Question

A solid sphere of mass 0⋅50 kg is kept on a horizontal surface. The coefficient of static friction between the surfaces in contact is 2/7. What maximum force can be applied at the highest point in the horizontal direction so that the sphere does not slip on the surface?

Answer 1

Let α be the angular acceleration produced in the sphere.
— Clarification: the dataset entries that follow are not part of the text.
Estimates, from a fitted model

# ML-estimated band-gap energy [eV]; ML-estimated formation energy [eV per atom]; ML-estimated Debye temperature [kelvin]; ML-estimated atomic volume [Å³]
LiSb3Pb0.97Bi0.03S6 = 1.50 -0.48 206 23.9
Rb2TeF6 = 5.00 -2.57 190 18.12
SiO1.8Pd0.2 = 4.09 -2.82 475 13.83
CaSZnN2 = 2.37 -0.79 401 15.26
Cs3Ta3(BO6)2 = 4.10 -2.83 370 14.27
Li2NiSn3Se8 [Fd-3m, cubic] = 0.74 -0.63 212 23.4
Ba3Tl1.4Bi0.6TeO9 = 2.22 -2.03 334 15.59
Sr2AlSbO6 = 4.39 -2.91 591 11.68
KLaSe4 [P4/nbm, tetragonal] = 1.75 -1.40 207 29.2
Rb0.1K0.9Se = 1.77 -1.10 178 35.4
BeCl4Rb2 = 7.57 -2.12 181 28.6
Li3Ce0.92La0.08Sb2 = 0.68 -0.93 289 22.5
Na0.94Zn0.06Ge1.95Ga0.05N3 = 3.33 -0.39 571 12.38
Fe0.05Mn0.95O = 3.65 -1.97 499 11.11
RbInS8Mo2 = 1.95 -0.70 181 26.7
Na5H2F7 = 10.66 -2.68 412 11.99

{"formula": "PdBi₂ contact to GeSe monolayer", "xc": "ML-r2SCAN+rVV10", "unrelaxed W_sep [J m⁻²]": 0.45}
{"formula": "monolayer GaSe on TiN(110)", "xc": "ML-r2SCAN+rVV10", "unrelaxed W_sep [J m⁻²]": 1.57}
{"formula": "CoSi₂(111) contact to GaTe monolayer", "xc": "ML-r2SCAN+rVV10", "unrelaxed W_sep [J m⁻²]": 0.33}
{"formula": "monolayer arsenene on Ir(111)", "xc": "ML-r2SCAN+rVV10", "unrelaxed W_sep [J m⁻²]": 1.99}
{"formula": "monolayer WSSe (Se side down) on TiS2", "xc": "ML-r2SCAN+rVV10", "unrelaxed W_sep [J m⁻²]": 0.30}
{"formula": "In(001) contact to ZrNCl monolayer", "xc": "ML-r2SCAN+rVV10", "unrelaxed W_sep [J m⁻²]": 0.29}
{"formula": "ZrN(100) contact to MoSi₂N₄ monolayer", "xc": "ML-r2SCAN+rVV10", "unrelaxed W_sep [J m⁻²]": 0.74}
{"formula": "NbSe₂ contact to MoSSe monolayer (Se side down)", "xc": "ML-r2SCAN+rVV10", "unrelaxed W_sep [J m⁻²]": 0.32}
{"formula": "HfN(100) contact to antimonene monolayer", "xc": "ML-r2SCAN+rVV10", "unrelaxed W_sep [J m⁻²]": 1.75}
{"formula": "Cu₃Au(111) contact to BiOBr monolayer", "xc": "ML-r2SCAN+rVV10", "unrelaxed W_sep [J m⁻²]": 0.41}
{"formula": "Au(100) contact to PtS₂ monolayer", "xc": "ML-r2SCAN+rVV10", "unrelaxed W_sep [J m⁻²]": 0.85}
{"formula": "Rh(111) contact to Bi₂Se₃ monolayer", "xc": "ML-r2SCAN+rVV10", "unrelaxed W_sep [J m⁻²]": 1.67}
{"formula": "Ti(101̄1) contact to PtSe₂ monolayer", "xc": "ML-r2SCAN+rVV10", "unrelaxed W_sep [J m⁻²]": 5.02}
{"formula": "Zn(101̄0) contact to WSSe monolayer (S side down)", "xc": "ML-r2SCAN+rVV10", "unrelaxed W_sep [J m⁻²]": 0.42}
{"formula": "NbC(100) contact to WSe₂ monolayer", "xc": "ML-r2SCAN+rVV10", "unrelaxed W_sep [J m⁻²]": 0.57}
{"formula": "AuAl₂(111) contact to WSe₂ monolayer", "xc": "ML-r2SCAN+rVV10", "unrelaxed W_sep [J m⁻²]": 0.49}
Predictions of a model fitted to DFT for materials that may not exist

Calculations on SrCaSb₂ (P4/nmm) with ML-r²SCAN+rVV10 yield a spectral extent of optical hyperbolicity of 1.385 eV.
Calculations on Y₆Ti₇Zn₁₄Pd₃ (P3m1) with ML-r2SCAN meta-GGA yield a spectral extent of optical hyperbolicity of 0.000 eV.
With ML-r2SCAN meta-GGA, we obtain for Sc4Pd2AgZn (P4/mbm) a spectral extent of optical hyperbolicity of 0.000 eV.
With ML-r²SCAN+rVV10, we obtain for Cu₂MgBiSe₄ (I-42m) a spectral extent of optical hyperbolicity of 0.005 eV.
Calculations on Ba₃LaRh₄ (P4/mmm) with ML-r2SCAN meta-GGA yield a spectral extent of optical hyperbolicity of 0.000 eV.
With ML-r2SCAN meta-GGA, we obtain for CaLa₆Cu (P4/mmm) a spectral extent of optical hyperbolicity of 0.000 eV.
Calculations on Nb₇Co₆ (R-3m) with ML-r2SCAN meta-GGA yield a spectral extent of optical hyperbolicity of 0.000 eV.
With ML-r2SCAN meta-GGA, we obtain for Pd₃Ca₄ (Immm) a spectral extent of optical hyperbolicity of 0.000 eV.
Calculations on SrAsAl (Imma) with ML-r2SCAN meta-GGA yield a spectral extent of optical hyperbolicity of 0.000 eV.
With ML-r2SCAN meta-GGA, we obtain for Tl₂Cd₁₇Ag₁₀Mo₂ (R-3c) a spectral extent of optical hyperbolicity of 0.000 eV.
Calculations on Ca₅Rh₂Au (I4/mcm) with ML-r2SCAN meta-GGA yield a spectral extent of optical hyperbolicity of 0.000 eV.
With ML-r2SCAN meta-GGA, we obtain for Sr5InGa5 (P63mc) a spectral extent of optical hyperbolicity of 0.000 eV.
With ML-r2SCAN meta-GGA, we obtain for Mg₂Pt₃Zn₃ (Pmmm) a spectral extent of optical hyperbolicity of 0.000 eV.
Calculations on Mg3Rh4Al2 (P-3m1) with ML-r2SCAN meta-GGA yield a spectral extent of optical hyperbolicity of 0.000 eV.
Calculations on Zr₈BeHg₃Te₁₂Se₄ (P1) with ML-r2SCAN meta-GGA yield a spectral extent of optical hyperbolicity of 0.053 eV.
Calculations on Pt2Au7Al2 (C2/m) with ML-r2SCAN meta-GGA yield a spectral extent of optical hyperbolicity of 0.000 eV.
Calculations on Y₁₀Hf₅Ge₅Sb₈As₁₂ (P-62m) with ML-r2SCAN meta-GGA yield a spectral extent of optical hyperbolicity of 0.004 eV.
Calculations on Sr₃Pt₈Ag (R3m) with ML-r2SCAN meta-GGA yield a spectral extent of optical hyperbolicity of 0.000 eV.
With ML-r2SCAN meta-GGA, we obtain for MgAg₇Pd₂₄ (P-3m1) a spectral extent of optical hyperbolicity of 0.000 eV.
With ML-r2SCAN meta-GGA, we obtain for CaYAs₂ (P4/mmm) a spectral extent of optical hyperbolicity of 0.002 eV.
With ML-r2SCAN meta-GGA, we obtain for La₂MgIr₄Sc₃ (P-4m2) a spectral extent of optical hyperbolicity of 0.000 eV.
Calculations on Ag8Au4Ge (Pm) with ML-r2SCAN meta-GGA yield a spectral extent of optical hyperbolicity of 0.000 eV.
Calculations on Ba₂Rh₃Al₉ (Cmcm) with ML-r2SCAN meta-GGA yield a spectral extent of optical hyperbolicity of 0.000 eV.
Calculations on CaAg₂Zn₁₀ (Fmmm) with ML-r2SCAN meta-GGA yield a spectral extent of optical hyperbolicity of 0.000 eV.
Calculations on BaScGe₂ (P4/mmm) with ML-r2SCAN meta-GGA yield a spectral extent of optical hyperbolicity of 0.001 eV.
With ML-r2SCAN meta-GGA, we obtain for BiGaSbO₆ (P-31c) a spectral extent of optical hyperbolicity of 0.004 eV.
Calculations on BaY₂Al₂S (P4/mmm) with ML-r²SCAN+rVV10 yield a spectral extent of optical hyperbolicity of 0.000 eV.
Calculations on Sc₂AlPt (R-3m) with ML-r2SCAN meta-GGA yield a spectral extent of optical hyperbolicity of 0.000 eV.
With ML-r2SCAN meta-GGA, we obtain for LaMnIrSi₂ (I-4m2) a spectral extent of optical hyperbolicity of 0.000 eV.
Calculations on Ba2Ir3PdSb4 (P-4m2) with ML-r2SCAN meta-GGA yield a spectral extent of optical hyperbolicity of 0.000 eV.
With ML-r2SCAN meta-GGA, we obtain for YNiCu₂Zn (Imm2) a spectral extent of optical hyperbolicity of 0.000 eV.
With ML-r2SCAN meta-GGA, we obtain for Y₃Se₈ (R-3) a spectral extent of optical hyperbolicity of 1.056 eV.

Crystal & Space group & System & Theory & Remark & Transition level above valence band (0/-1) [eV] \\
\hline
Al2BeF18Li10 & P4332 & vacancy on the lithium sublattice & ML-r2SCAN with HSE06 band edges & further charges may be stable & 2.71 \\
LiNaPdSe2 & Cmc21 & lithium antisite on the sodium site & ML-r2SCAN with HSE06 band edges & further charges may be stable & 1.53 \\
AsMgPSn & I212121 & gallium substituting for phosphorus & ML-r2SCAN+rVV10 with HSE06 band edges & further charges may be stable & 1.04 \\
As2Be & C2/c & tin substituting for arsenic & ML-r2SCAN with HSE06 band edges & further charges may be stable & 0.11 \\
GaO4Ta & P2/c & cobalt substituting for tantalum & ML-r2SCAN with HSE06 band edges & further charges may be stable & 1.56 \\
AlAs2Ga & I-42d & chromium substituting for gallium & ML-r2SCAN with HSE06 band edges & further charges may be stable & 1.03 \\
Ga4HgSb4Te & R3m & manganese substituting for mercury & ML-DD-RSH-CAM & further charges may be stable & 0.67 \\
AlInP2 & I-42d & nickel substituting for aluminum & ML-r2SCAN with HSE06 band edges & further charges may be stable & 0.92 \\
Sr4LaAsSe4 & I4/m & La vacancy & ML-DD-RSH-CAM & further charges may be stable & 0.93 \\
K2GeSe3 & P-1 & Br on Se's site & ML-r2SCAN+rVV10 with HSE06 band edges & further charges may be stable & 1.65 \\
Zn3BeTe4 & P-43m & Li on Zn's site & ML-HSE06 & further charges may be stable & 0.08 \\
AlLa3O6 & Cmc21 & magnesium substituting for aluminum & ML-r2SCAN with HSE06 band edges & further charges may be stable & 1.03 \\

Rotational equation of motion,
$F\times R-f_r\times R=I\alpha$
$\Rightarrow F=\frac{2}{5}mR\alpha +\mu mg...\left(1\right)$

Translational equation of motion,
$$\begin{gathered} F=ma-\mu mg \\ \Rightarrow a=\frac{\left(F+\mu mg\right)}{m} \end{gathered}$$
For pure rolling, we have:
$\alpha =\frac{a}{R}$
$\Rightarrow \alpha =\frac{\left(F+\mu mg\right)}{mR}$

Putting the value of $\alpha$ in equation (1), we get:

$$\begin{gathered} F=\frac{2}{5}\frac{mR\left(F+\mu mg\right)}{mR}+\mu mg \\ \Rightarrow F=\frac{2}{5}\left(F+\mu mg\right)\mu mg \\ \Rightarrow F=\frac{2}{5}F+\left(\frac{2}{5}\times \frac{2}{7}\times 0.5\times 10\right)+\left(\frac{2}{7}\times 0.5\times 10\right) \\ \Rightarrow \frac{3F}{5}=\frac{4}{7}+\frac{10}{7}=2 \\ \Rightarrow F=\frac{5\times 2}{3}=\frac{10}{3}=3.3\mathrm{N} \end{gathered}$$